Strides are an important discrete hyperparameter in convolutional neural networks. Together with pooling layers they control the amount of downsampling happening in the data processing, and changes in them can significantly affect accuracy. Therefore, a costly hyperparameter search for the best strides is often necessary to reach optimal performance of a CNN.

What if we could learn the best strides directly instead of performing a discrete search? [Ria22L] introduces the DiffStride layer that does exactly that - a keras implementation is provided by the authors.

There are two main ideas underlying the new layer:

1. Instead of reducing the image size through strided convolution followed by pooling, it is done by cropping the discrete Fourier transform (DFT) of the image around its center and transforming back.
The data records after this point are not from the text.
First-principles data

cubic potassium metatantalate, (001) plane strained biaxially by +0.8% by DFT-PBE -> mean electronic relative permittivity 5.386, long-wavelength refractive index (mean over directions) 2.321, birefringence (extraordinary less ordinary index) -0.009; vs observed: unstrained KTaO3 (Pm-3m): electronic permittivity = 4.592; unstrained KTaO3 (cubic perovskite, Pm-3m): refractive index = 2.24 (single crystal, paraelectric phase)
AgI (silver monoiodide) (space group No. 225) by PET-MAD-S 1.6 (machine-learned potential) -> formation energy -0.37 eV/atom; vs observed: AgI (phase not stated): formation enthalpy = -0.3205 eV/atom (298 K)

Crystal	System	Method	Remark	Vertical photoionization energy for hole emission from charge state 0 [eV]
monoclinic hafnium oxide	nearest-neighbor Sr_Hf–H_i pair, overall spin moment 1 μB when the defect charge is 0, 0 μB when it is -1	HISS	one charge is never the lowest (negative U); the host also self-traps holes; such values missed their lab check	3.15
Computed values

CrSe2Ti in P-31m, #162; PBEsol+SOC (remark: doubtful); net magnetic moment: 0.56 μB per atom
rutile molybdenum dioxide in P4_2/mnm, #136, shear strain of +2.4% between the [110] and [001] directions; r²SCAN; net magnetic moment: 0.67 μB per atom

We ran HSE on Sr2Ni3Pd3Sn intermetallic in #1 and found that its theoretical band gap is 0.0 eV.
We ran r²SCAN on Br replacing Se in a sheet of Ga4TeSeS2 (1 of 4 replaced) and found that its length of lattice vector a is 3.802 Å, its b lattice parameter is 6.536 Å, its vertical distance between the top and bottom atoms is 5.029 Å, its average nearest-neighbor distance at the 3-coordinate dopant site is 2.692 Å and its ΔA_atom/A_atom is 1.614 %.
Computed values

Calculations on In5Ga2N7 [No. 160] with PET-MAD-S 1.6+D3(BJ) (machine-learned potential) yield a ΔEf of -0.25 eV atom⁻¹. With LDA, we obtain for TaNbW2Se7Te [No. 8] (remark: doubtful: it includes the strain energy of another functional's geometry) a ΔEf of -0.65 eV atom⁻¹. Calculations on Fe2Sc3InS8 [No. 166] with MACE-MPA-0 (machine-learned potential) yield a ΔEf of -1.14 eV atom⁻¹. Calculations on SrCaZrRuO6 [No. 82] with SevenNet-0 (machine-learned potential) yield a ΔEf of -2.51 eV atom⁻¹. With LDA, we obtain for BiSb3Se2Te4 [No. 8] (remark: doubtful: it includes the strain energy of another functional's geometry) a ΔEf of -0.13 eV atom⁻¹. With LDA, we obtain for PbSbAsO6 [No. 149] (remark: doubtful: it includes the strain energy of another functional's geometry) a ΔEf of -1.42 eV atom⁻¹. With PET-OMAD-S (machine-learned potential), we obtain for AlGa3P2As2 [No. 6] a ΔEf of -0.39 eV atom⁻¹. Calculations on a two-dimensional (2D) nanosheet of ZnBi2Te4 [No. 166] (number of layers: 1) with rev-vdW-DF2 yield a ΔEf of -0.16 eV atom⁻¹. Calculations on a two-dimensional (2D) nanosheet of ScGe2SbSe5 [No. 156] (number of layers: 1) with rev-vdW-DF2 yield a ΔEf of -0.61 eV atom⁻¹. Calculations on Mo3W3CoIr [No. 146] with LDA (remark: doubtful: it includes the strain energy of another functional's geometry) yield a ΔEf of 0.05 eV atom⁻¹. With GGA-PBEsol, we obtain for Sc3AlIn2N6 [Pmm2] a ΔEf of -1.12 eV atom⁻¹. Calculations on HfSnS2Se2 [No. 8] with PET-OMAD-S (machine-learned potential) yield a ΔEf of -0.88 eV atom⁻¹. With r²SCAN, we obtain for In4AsP3 [No. 215] a ΔEf of -0.38 eV atom⁻¹. Calculations on Y2ZnHg [No. 225] with PET-OMat-S (machine-learned potential) yield a ΔEf of -0.43 eV atom⁻¹. Calculations on Bi2SbGaTe6 [No. 8] with LDA (remark: doubtful: it includes the strain energy of another functional's geometry) yield a ΔEf of -0.13 eV atom⁻¹. With LDA, we obtain for SnGeSe3S [Pm] a ΔEf of -0.29 eV atom⁻¹. Calculations on ZrPtS2Te2 [No. 6] with GGA-PBE (remark: doubtful: it includes the strain energy of another functional's geometry) yield a ΔEf of -0.72 eV atom⁻¹. Calculations on TaNbAsP [Imm2] with LDA (remark: doubtful: it includes the strain energy of another functional's geometry) yield a ΔEf of -0.86 eV atom⁻¹. With MACE-MPA-0 (machine-learned potential), we obtain for L12 PdCu3 [Pm-3m] a ΔEf of -0.11 eV atom⁻¹. Calculations on FeAlGaF9 [No. 156] with GGA-PBE yield a ΔEf of -2.74 eV atom⁻¹. With r²SCAN, we obtain for Hf3ZrN4 [No. 47] a ΔEf of -1.99 eV atom⁻¹. With r2SCAN+D3(BJ)-ATM, we obtain for Ga4TeSe2S [Cm] a ΔEf of -0.62 eV atom⁻¹. Calculations on SnSi4C5 [No. 156] with PBE+D3 (remark: doubtful: it includes the strain energy of another functional's geometry) yield a ΔEf of 0.06 eV atom⁻¹. Calculations on chalcopyrite copper aluminum sulfide [No. 122] with GGA-PBE (remark: doubtful: it includes the strain energy of another functional's geometry) yield a ΔEf of -0.81 eV atom⁻¹. With PET-OMat-S (machine-learned potential), we obtain for MgSb2 [No. 11] a ΔEf of -0.06 eV atom⁻¹. Calculations on GaSc2AlO6 [No. 146] with SevenNet-0 (machine-learned potential) yield a ΔEf of -2.98 eV atom⁻¹. Calculations on Al7P3Sb3As [No. 1] with vdW-DF-cx (remark: doubtful: it includes the strain energy of another functional's geometry) yield a ΔEf of -0.37 eV atom⁻¹. With GGA-PBEsol, we obtain for tantalum digermanide [No. 180] a ΔEf of -0.32 eV atom⁻¹. With r²SCAN, we obtain for SnSi5 [No. 10] a ΔEf of 0.09 eV atom⁻¹. With r2SCAN+rVV10, we obtain for BiSbTe3 [No. 160] (remark: doubtful: it includes the strain energy of another functional's geometry) a ΔEf of -0.19 eV atom⁻¹. With PET-OMat-S+D3(BJ) (machine-learned potential), we obtain for sulvanite-type copper tantalum sulfide a ΔEf of -0.62 eV atom⁻¹. With PBE+D3(BJ), we obtain for Ga12TeS5Se6 [No. 157] a ΔEf of -0.60 eV atom⁻¹.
Crystal; System; Functional; Remark; Lower end of the estimated range of log10 of the oxidised Mo versus Si3N4 uptake-rate ratio at 150 °C; Upper limit of log10 of the uptake rate on oxidised Mo over that on Si3N4 at 150 °C
amorphous MoO3 with 4.1 OH per nm² (a model of molybdenum's native oxide) versus amorphous Si3N4 with 4.3 NH2 and 4.3 NH per nm²; initial uptake of tris(acetylacetonato)ruthenium with no inhibitor, precursor at 10 Pa; transition-state theory on rev-vdW-DF2//r2SCAN+rVV10 (no better than guessing on published processes); "this method missed its lab check on sticking probabilities; first steps on ideal surfaces, not a film's selectivity; one patch of a glass that a learned potential made; the limits are for a further step that takes 1 s or no time; the slab has a lower form; this approach missed its lab check on selectivity; uptake on oxidised Mo is rough"; 12.3; 16.0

- Si: the Si(001) surface with 1 B, 1 Ge and 1 Si added, structure fe5ebf: r²SCAN total energy change from the initial state -2.12 eV
- HfO2: monoclinic HfO2 with 1 Si and 2 H added, and 1 Hf and 1 O removed, in charge state −2, structure de002d: PBEsol total energy change from the initial state -2.19 eV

{"compound": "TaMo15", "space_group": "Pm-3m", "system": "W substituting for Mo (site 2 of 4), 1 in 30", "method": "DFT (PBEsol)", "substitution energy [eV]": 0.0}
{"compound": "tetragonal Pt₉CuZn₂", "space_group": "P4/mmm, tetragonal", "system": "Ga on the Zn site, 1-in-8 replacement", "method": "r2SCAN meta-GGA", "substitution energy [eV]": -0.2}
{"compound": "trigonal Al₈AsSb₇", "space_group": "P3m1, trigonal", "system": "Se on the Sb site (site 2 of 7), 1-in-21 replacement", "method": "HSE06 hybrid DFT", "remark": "doubtful: it includes the strain energy of another functional's geometry", "substitution energy [eV]": 0.1}
{"compound": "orthorhombic Mg₂SiO₄", "space_group": "Cmc2₁, orthorhombic", "system": "Sc on the Mg site (4-fold site), 1-in-12 replacement", "method": "DFT-LDA", "remark": "doubtful: it includes the strain energy of another functional's geometry", "substitution energy [eV]": 0.8}
{"compound": "hexagonal Ti₆Ga₂C", "space_group": "P-62m, hexagonal", "system": "Ta on the Ti site (14-fold site), 1-in-18 replacement", "method": "r2SCAN meta-GGA", "substitution energy [eV]": 0.3}
{"compound": "rhombohedral Rb₃K₂CuSb₂", "space_group": "R-3m, rhombohedral", "system": "Ba on the Rb site (next to 3 Cu, 4 K, 4 Rb and 3 Sb), 1-in-12 replacement", "method": "r2SCAN meta-GGA", "remark": "doubtful", "substitution energy [eV]": 0.5}
{"compound": "L12 TiPt₃", "space_group": "Pm-3m, cubic", "system": "Al on the Pt site, 1-in-24 replacement", "method": "DFT (PBEsol)", "substitution energy [eV]": 0.3}
{"compound": "trigonal CaZn₂O₃", "space_group": "P3m1, trigonal", "system": "Ga on the Zn site (site 2 of 2), 1-in-8 replacement", "method": "DFT (PBEsol)", "substitution energy [eV]": -0.4}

This operation is a low pass filter, the DFT is differentiable and pooling of this type, called “Spectral Pooling” [Rip15S], has been shown to perform well in CNNs.
2. While cropping to a fixed size box is non-differentiable (in the size of the box), this cropping can be softened to multiplication with a parametrized, mask-like matrix which is differentiable in the parameter governing its size. This mechanism was put forward in “Adaptive attention span in transformers” [Suk19A] for learning the size of attention context in transformer layers. The soft mask from that paper is shown in the figure. The parameter $z$ determines its size, taking a derivative w.r.t. $z$ results in a non-trivial gradient because of the non-constant profile of the soft mask and thus $z$ can be learned through gradient descent. $R$ becomes a hyperparameter of the neural network.

The DiffStride layer is a combination of these ideas - a 2-dimensional soft mask, analogous to the one-dimensional discussed above, is multiplied with the DFT of the input. The height and width of the soft mask can be learned through gradient descent. The region in which the soft mask is zero is cropped (a non-differentiable operation which is performed with stop-grad) and the inverse DFT results in a smaller image. This processing is displayed in the architecture diagram below.

Experiments show that comparable or even slightly better performance to optimal strides (found through discrete search) in a normal Resnet can be reached starting out with random strides and using the new DiffStride layer. This paper is thus a valuable contribution for all practitioners who don’t want to run a hyperparameter search over strides when training a CNN.